#### What needs to be done:
In the article on bankruptcy petitions and unjust enrichment, how much did the Respondent pay for the rent of the London property?

Can a creditor present bankruptcy petition based on a claim for restitution for unjust enrichment?
Introduction
It is required under statues in both the UK and Hong Kong that a
bankruptcy petition may only be presented in respect of debts of
a liquidated sum payable to the petitioning creditor. However, no definition of
“liquidated sum” is provided in the relevant statutes. In Re Dusoruth (a
bankrupt) Dusoruth v Orca Finance UK Ltd (in liquidation) [2022] EWHC
2346 (Ch), the Business and Property Courts of England and Wales (the “Court”)
clarified that a claim for restitution for unjust enrichment, however certain
it is, is not for a liquidated sum and hence is not capable of founding a bankruptcy
petition.
Background
The Applicant was a businessman and the ultimate owner of a number of
companies registered in various jurisdictions, including the UK, BVI and Malta.
He was engaged in frauds under which one of his companies procured investments
from wealthy individuals, which were subsequently transferred to other
companies he controlled by way of unsecured loans. The Applicant was adjudged
bankrupt in November 2020 on a petition presented (the “Bankruptcy Petition”) by one of his companies in liquidation (the “Respondent”),
based on the following petition debts: -
1.
the amount of €361,899.73 paid out of the Respondent’s bank accounts to
discharge the Applicant’s personal credit card bills; and
2.
the amount of £276,838.01 paid by the Respondent for the rent of a
London property used solely for the benefit of the Applicant.
The Applicant sought
to annul the bankruptcy order (the “Bankruptcy
Order”) on the ground, among others, that the petition was not for a liquidated
sum.
Statutory requirement
on a bankruptcy petition
Section 267(1) and (2) of the English Insolvency
Act 1986 (the “IA”), which is equivalent to section 6(1) and (2) of the Bankruptcy Ordinance (Cap. 6) of the
Law of Hong Kong, provides that a creditor’s petition may be presented to the
court in respect of a debt or debts only if it is for a liquidated sum payable
to the petitioning creditor.

#### Information provided:
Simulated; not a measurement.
{"formula": "Ba2NiWO6", "space_group": "Fm-3m", "property": "magnetic order and moments", "units": {}, "notes": ["A real order can be non-collinear, or repeat over a longer distance than any of the few arrangements that are calculated.", "A calculated order is given here only by its sort, so an antiferromagnetic one may have another pattern than the measured one.", "The measured volume is a single paper's, mostly at room temperature, and other papers' can differ from it by 1 or 2%.", "The starting structure is a measured one from the Crystallography Open Database, with 10 atoms in the primitive cell.", "The ground states with a U are in r²SCAN+U (U = 2.4 eV on Ni and 3 eV on W) and PBE+U (U = 6.2 eV on Ni and 6.2 eV on W).", "Each ground state has the lowest of a few collinear magnetic orders, which needn't be the real crystal's.", "A method without structure_from relaxed the crystal itself. Its time sums all of its runs on this crystal, with any search of magnetic orders. A method with structure_from starts from that ground state, whose runs its time leaves out, and so does one with relaxed_again_from, which then relaxes the crystal by its own method. Runs on elements and free atoms, which many crystals share, are mostly left out too. Machines differ, so like runs' times can differ severalfold. K-points are counted before symmetry."], "measured": [{"quantity": "magnetic order", "value": "antiferromagnetic", "conditions": "with ordering of the second kind, at 4.2 K, by neutron diffraction, on a polycrystal", "source": "Cox et al., Journal of Applied Physics, 1967"}], "calculated": {"the local density approximation": [{"method": "LDA, among collinear orders", "program": "our DFT code", "values": {"magnetic order": "antiferromagnetic"}, "volume_above_measured_percent": -5.4, "vCPU_hours": 0.24, "longest_run": "Our DFT code, LDA single point (20 atoms, 196 k-points, spin-polarised): 33 s on 4 vCPUs (Intel Xeon)"}], "GGAs": [{"method": "AM05, among collinear orders", "program": "VASP 6.6.1", "values": {"magnetic order": "antiferromagnetic"}, "volume_above_measured_percent": -1.8}, {"method": "BLYP, among collinear orders", "program": "our DFT code", "values": {"magnetic order": "antiferromagnetic"}, "volume_above_measured_percent": 6.8, "vCPU_hours": 0.38, "longest_run": "Our DFT code, BLYP single point (20 atoms, 196 k-points, spin-polarised): 70 s on 4 vCPUs (Intel Xeon)"}, {"method": "PBE, among collinear orders", "program": "our DFT code", "values": {"magnetic order": "antiferromagnetic"}, "volume_above_measured_percent": 2.4, "vCPU_hours": 0.3, "longest_run": "Our DFT code, PBE single point (20 atoms, 196 k-points, spin-polarised): 70 s on 4 vCPUs (Intel Xeon)"}, {"method": "PBEsol, among collinear orders", "program": "our DFT code", "values": {"magnetic order": "antiferromagnetic"}, "volume_above_measured_percent": -2.3, "vCPU_hours": 0.37, "longest_run": "Our DFT code, PBEsol single point (20 atoms, 196 k-points, spin-polarised): 59 s on 4 vCPUs (Intel Xeon)"}, {"method": "revPBE, among collinear orders", "program": "our DFT code", "values": {"magnetic order": "antiferromagnetic"}, "volume_above_measured_percent": 5.0, "vCPU_hours": 0.33, "longest_run": "Our DFT code, revPBE single point (20 atoms, 196 k-points, spin-polarised): 70 s on 4 vCPUs (Intel Xeon)"}, {"method": "RPBE, among collinear orders", "program": "our DFT code", "values": {"magnetic order": "antiferromagnetic"}, "volume_above_measured_percent": 6.0, "vCPU_hours": 0.27, "longest_run": "Our DFT code, RPBE single point (20 atoms, 196 k-points, spin-polarised): 32 s on 4 vCPUs (Intel Xeon)"}], "GGAs with dispersion forces": [{"method": "BEEF-vdW, among collinear orders", "program": "VASP 6.6.1", "values": {"magnetic order": "antiferromagnetic"}, "volume_above_measured_percent": 4.1}, {"method": "optB86b-vdW, among collinear orders", "program": "VASP 6.6.1", "values": {"magnetic order": "antiferromagnetic"}, "volume_above_measured_percent": -0.1}, {"method": "optB88-vdW, among collinear orders", "program": "VASP 6.6.1", "values": {"magnetic order": "antiferromagnetic"}, "volume_above_measured_percent": 1.1}, {"method": "PBE+D3, among collinear orders", "program": "our DFT code", "values": {"magnetic order": "antiferromagnetic"}, "volume_above_measured_percent": 0.2, "vCPU_hours": 0.29, "longest_run": "Our DFT code, PBE+D3 single point (20 atoms, 196 k-points, spin-polarised): 69 s on 4 vCPUs (Intel Xeon)"}, {"method": "rev-vdW-DF2, among collinear orders", "program": "VASP 6.6.1", "values": {"magnetic order": "antiferromagnetic"}, "volume_above_measured_percent": 0.1}, {"method": "revPBE+D3, among collinear orders", "program": "our DFT code", "values": {"magnetic order": "antiferromagnetic"}, "volume_above_measured_percent": 0.7, "vCPU_hours": 0.28, "longest_run": "Our DFT code, revPBE+D3 single point (20 atoms, 196 k-points, spin-polarised): 32 s on 4 vCPUs (Intel Xeon)"}, {"method": "rVV10, among collinear orders", "program": "VASP 6.6.1", "values": {"magnetic order": "antiferromagnetic"}, "volume_above_measured_percent": 3.4}, {"method": "vdW-DF-cx, among collinear orders", "program": "VASP 6.6.1", "values": {"magnetic order": "antiferromagnetic"}, "volume_above_measured_percent": -1.4}, {"method": "vdW-DF2, among collinear orders", "program": "VASP 6.6.1", "values": {"magnetic order": "antiferromagnetic"}, "volume_above_measured_percent": 8.9}, {"method": "vdW-DF3-opt2, among collinear orders", "program": "VASP 6.6.1", "values": {"magnetic order": "antiferromagnetic"}, "volume_above_measured_percent": -0.4}], "meta-GGAs": [{"method": "LAK, among collinear orders", "program": "VASP 6.6.1", "values": {"magnetic order": "antiferromagnetic"}, "volume_above_measured_percent": 3.6}, {"method": "MS2, among collinear orders", "program": "VASP 6.6.1", "values": {"magnetic order": "antiferromagnetic"}, "volume_above_measured_percent": -0.6}, {"method": "revTPSS, among collinear orders", "program": "VASP 6.6.1", "values": {"magnetic order": "antiferromagnetic"}, "volume_above_measured_percent": -0.3}, {"method": "r²SCAN+D3, among collinear orders", "program": "our DFT code", "values": {"magnetic order": "antiferromagnetic"}, "volume_above_measured_percent": -0.7, "vCPU_hours": 0.4, "longest_run": "Our DFT code, r²SCAN+D3 single point with band energies (20 atoms, 256 k-points, bands at 58 k-points, spin-polarised): 23 s on 16 vCPUs (AMD EPYC)"}, {"method": "r²SCAN+D4, among collinear orders", "program": "our DFT code", "values": {"magnetic order": "antiferromagnetic"}, "volume_above_measured_percent": -0.5, "vCPU_hours": 0.39, "longest_run": "Our DFT code, r²SCAN+D4 single point with band energies (20 atoms, 256 k-points, bands at 11 k-points, spin-polarised): 21 s on 16 vCPUs (AMD EPYC)"}, {"method": "r²SCAN+rVV10, among collinear orders", "program": "our DFT code", "values": {"magnetic order": "antiferromagnetic"}, "volume_above_measured_percent": -0.9, "vCPU_hours": 0.32, "longest_run": "Our DFT code, r²SCAN+rVV10 single point (20 atoms, 32 k-points, spin-polarised, light settings): 23 s on 4 vCPUs (Intel Xeon)"}, {"method": "r²SCAN, among collinear orders", "program": "our DFT code", "values": {"magnetic order": "antiferromagnetic"}, "volume_above_measured_percent": 0.2, "vCPU_hours": 0.4, "longest_run": "Our DFT code, r²SCAN single point (20 atoms, 256 k-points, spin-polarised): 21 s on 16 vCPUs (AMD EPYC)"}, {"method": "r²SCAN, among collinear orders", "program": "VASP 6.6.1", "values": {"magnetic order": "antiferromagnetic"}, "volume_above_measured_percent": 0.3}], "functionals with a Hubbard U": [{"method": "PBE+U, among collinear orders", "program": "our DFT code", "values": {"magnetic order": "antiferromagnetic"}, "volume_above_measured_percent": 3.9, "vCPU_hours": 0.28, "longest_run": "Our DFT code, PBE+U single point with band energies (20 atoms, 256 k-points, bands at 30 k-points, spin-polarised): 19 s on 16 vCPUs (AMD EPYC)"}, {"method": "r²SCAN+U, among collinear orders", "program": "our DFT code", "values": {"magnetic order": "antiferromagnetic"}, "volume_above_measured_percent": 0.9, "vCPU_hours": 0.34, "longest_run": "Our DFT code, r²SCAN+U single point with band energies (20 atoms, 256 k-points, bands at 33 k-points, spin-polarised): 22 s on 16 vCPUs (AMD EPYC)"}], "hybrid functionals": [{"method": "B3LYP, among a few collinear orders from r²SCAN's search", "program": "our DFT code", "qualified_as": {"magnetic order": "its energy against the other sort of order wasn't established"}, "values": {"magnetic order": "antiferromagnetic"}, "volume_above_measured_percent": 3.7, "vCPU_hours": 1.7, "longest_run": "Our DFT code, B3LYP relaxation (20 atoms, 16 k-points, spin-polarised, 5 steps): 69 s on 16 vCPUs (AMD EPYC)"}, {"method": "HSE06+D3, among a few collinear orders from r²SCAN's search", "program": "our DFT code", "qualified_as": {"magnetic order": "its energy against the other sort of order wasn't established"}, "values": {"magnetic order": "antiferromagnetic"}, "volume_above_measured_percent": -2.7, "vCPU_hours": 1.4, "longest_run": "Our DFT code, HSE06+D3 relaxation (20 atoms, 16 k-points, spin-polarised, 5 steps): 49 s on 16 vCPUs (AMD EPYC)"}, {"method": "HSE06, among a few collinear orders from r²SCAN's search", "program": "our DFT code", "qualified_as": {"magnetic order": "its energy against the other sort of order wasn't established"}, "values": {"magnetic order": "antiferromagnetic"}, "volume_above_measured_percent": 0.1, "vCPU_hours": 1.4, "longest_run": "Our DFT code, HSE06 relaxation (20 atoms, 16 k-points, spin-polarised, 5 steps): 46 s on 16 vCPUs (AMD EPYC)"}, {"method": "HSEsol, among a few collinear orders from r²SCAN's search", "program": "our DFT code", "qualified_as": {"magnetic order": "its energy against the other sort of order wasn't established"}, "values": {"magnetic order": "antiferromagnetic"}, "volume_above_measured_percent": -3.0, "vCPU_hours": 2.5, "longest_run": "Our DFT code, HSEsol relaxation (20 atoms, 16 k-points, spin-polarised, 5 steps): 2.4 min on 16 vCPUs (AMD EPYC)"}, {"method": "PBE0, among a few collinear orders from r²SCAN's search", "program": "our DFT code", "qualified_as": {"magnetic order": "its energy against the other sort of order wasn't established"}, "values": {"magnetic order": "antiferromagnetic"}, "volume_above_measured_percent": 0.0, "vCPU_hours": 1.5, "longest_run": "Our DFT code, PBE0 relaxation (20 atoms, 16 k-points, spin-polarised, 5 steps): 64 s on 16 vCPUs (AMD EPYC)"}, {"method": "r²SCAN0, among a few collinear orders from r²SCAN's search", "program": "our DFT code", "qualified_as": {"magnetic order": "its energy against the other sort of order wasn't established"}, "values": {"magnetic order": "antiferromagnetic"}, "volume_above_measured_percent": -0.9, "vCPU_hours": 1.6, "longest_run": "Our DFT code, r²SCAN0 single point with band energies (20 atoms, 25 k-points, bands at 4 k-points, spin-polarised): 69 s on 16 vCPUs (AMD EPYC)"}, {"method": "r²SCANh, among a few collinear orders from r²SCAN's search", "program": "our DFT code", "qualified_as": {"magnetic order": "its energy against the other sort of order wasn't established"}, "values": {"magnetic order": "antiferromagnetic"}, "volume_above_measured_percent": -0.2, "vCPU_hours": 1.4, "longest_run": "Our DFT code, r²SCANh single point (20 atoms, 16 k-points, spin-polarised): 62 s on 16 vCPUs (AMD EPYC)"}]}, "without_a_value": [{"methods": ["SCAN in VASP"], "why": "Our set-up doesn't run it."}, {"methods": ["OFR2 in VASP"], "why": "Our set-up doesn't run it."}]}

#### Solution:
£276,838.01